Treasury rejects claim that Wales will get HS2 cash
It was, said the Liberal Democrats, "welcome news for Wales". Plaid Cymru announced their own three-year campaign "wins big cash for Wales."
Wales was to get a share of extra spending on the HS2 high speed rail link between London and the north of England.
The news broke last night. Politicians in Wales fought to claim the credit for the windfall and were perhaps daydreaming of how they would spend the extra cash.
Except, according to the Treasury, it isn't true. The Welsh government appears to have got the wrong end of the stick. Wales's share of higher transport spending - the "Barnett consequentials" in the jargon - is not due to HS2 spending.
A Treasury spokesperson told me: "At the spending round, Wales received Barnett consequentials in the normal way; this excluded funding for HS2.
"The government is clear HS2 will be a vital part of our national infrastructure, boosting regional growth across the country and providing vital capacity the UK needs to compete in the global race.
"As with any government spending Barnett consequentials will be considered at the next spending review."
It appears that any increase in Wales's share of UK transport spending is down to the Treasury agreeing to fund major road schemes in England - and nothing to do with HS2, which is excluded from the calculations.

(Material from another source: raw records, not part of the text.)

Rb₃Er₂I₉ (rubidium erbium iodide) (P6₃/mmc, no. 194) was studied in ML-r²SCAN and r²SCAN+rVV10, where its static dielectric constant ε0 equals 8.
Within ML-r2SCAN meta-GGA, Be₃ZnC₃O₁₀ (Pm, no. 6) is found to have a static dielectric constant ε0 of 6.4.
Within ML-r²SCAN and r²SCAN+rVV10, SrCa₇Zn₇NiS₁₆ (P3m1, no. 156) is found to have a static dielectric constant ε0 of 12.
Within ML-HSEsol, LaAlGa₂P₄ (lanthanum aluminum gallium phosphide) (C2, no. 5) is found to have a static dielectric constant ε0 of 17.
Within ML-r²SCANh, Ac₃In₅O₁₂ (actinium indium oxide) (Pm, no. 6) is found to have a static dielectric constant ε0 of 17.
Within ML-r2SCAN meta-GGA, K₂CuO₂ (potassium copper oxide) (Ibam, no. 72) is found to have a static dielectric constant ε0 of 8.
Within ML-r²SCAN and r²SCAN+rVV10, BiGaP₂Se₆ (R3̄, no. 148) is found to have a static dielectric constant ε0 of 18.
Within ML-r2SCAN meta-GGA, CdAg₂S₂ (cadmium silver sulfide) (P3̄m1, no. 164) is found to have a static dielectric constant ε0 of 23.
C₇H₈O₂S (P1̄, no. 2) was studied in ML-HSE06 hybrid DFT, where its static dielectric constant ε0 equals 3.8.
Within ML-r²SCAN+U and HSE06, Cs2TlVF6 (R-3m) is found to have a static dielectric constant ε0 of 11.
Ba₂MnGe₂S₇ (P1̄, no. 2) was studied in ML-r²SCAN+U and HSE06, where its static dielectric constant ε0 equals 10.
ordered Bi₂Te₁.₅S₁.₅ (R3m, no. 160) was studied in ML-r²SCAN and r²SCAN+rVV10, where its static dielectric constant ε0 equals 66.
Ti₆O₉(BO₃)N (P6̄, no. 174) was studied in ML-r2SCAN meta-GGA, where its static dielectric constant ε0 equals 36.
Within ML-r²SCAN+U and HSE06, Fe₁₃CoBi₄O₂₃ (iron cobalt bismuth oxide) (P1, no. 1) is found to have a static dielectric constant ε0 of 19.
Within ML-r²SCAN+U and HSE06, KMn₂F₇ (potassium manganese fluoride) (Cmce, no. 64) is found to have a static dielectric constant ε0 of 7.
Within ML-r²SCAN+U and HSE06, FeGeVO₆ (P4₂nm, no. 102) is found to have a static dielectric constant ε0 of 50.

Plaid Cymru now say the Treasury statement raises questions about the finance minister's competence. The Welsh Liberal Democrats, who announced the news last night, are trying to get to the bottom of "some misunderstanding".
Either the Treasury - which holds the purse strings - or the finance minister has got it wrong. They can't both be right, which means a politician or two will end up with egg on their face and awkward questions to answer.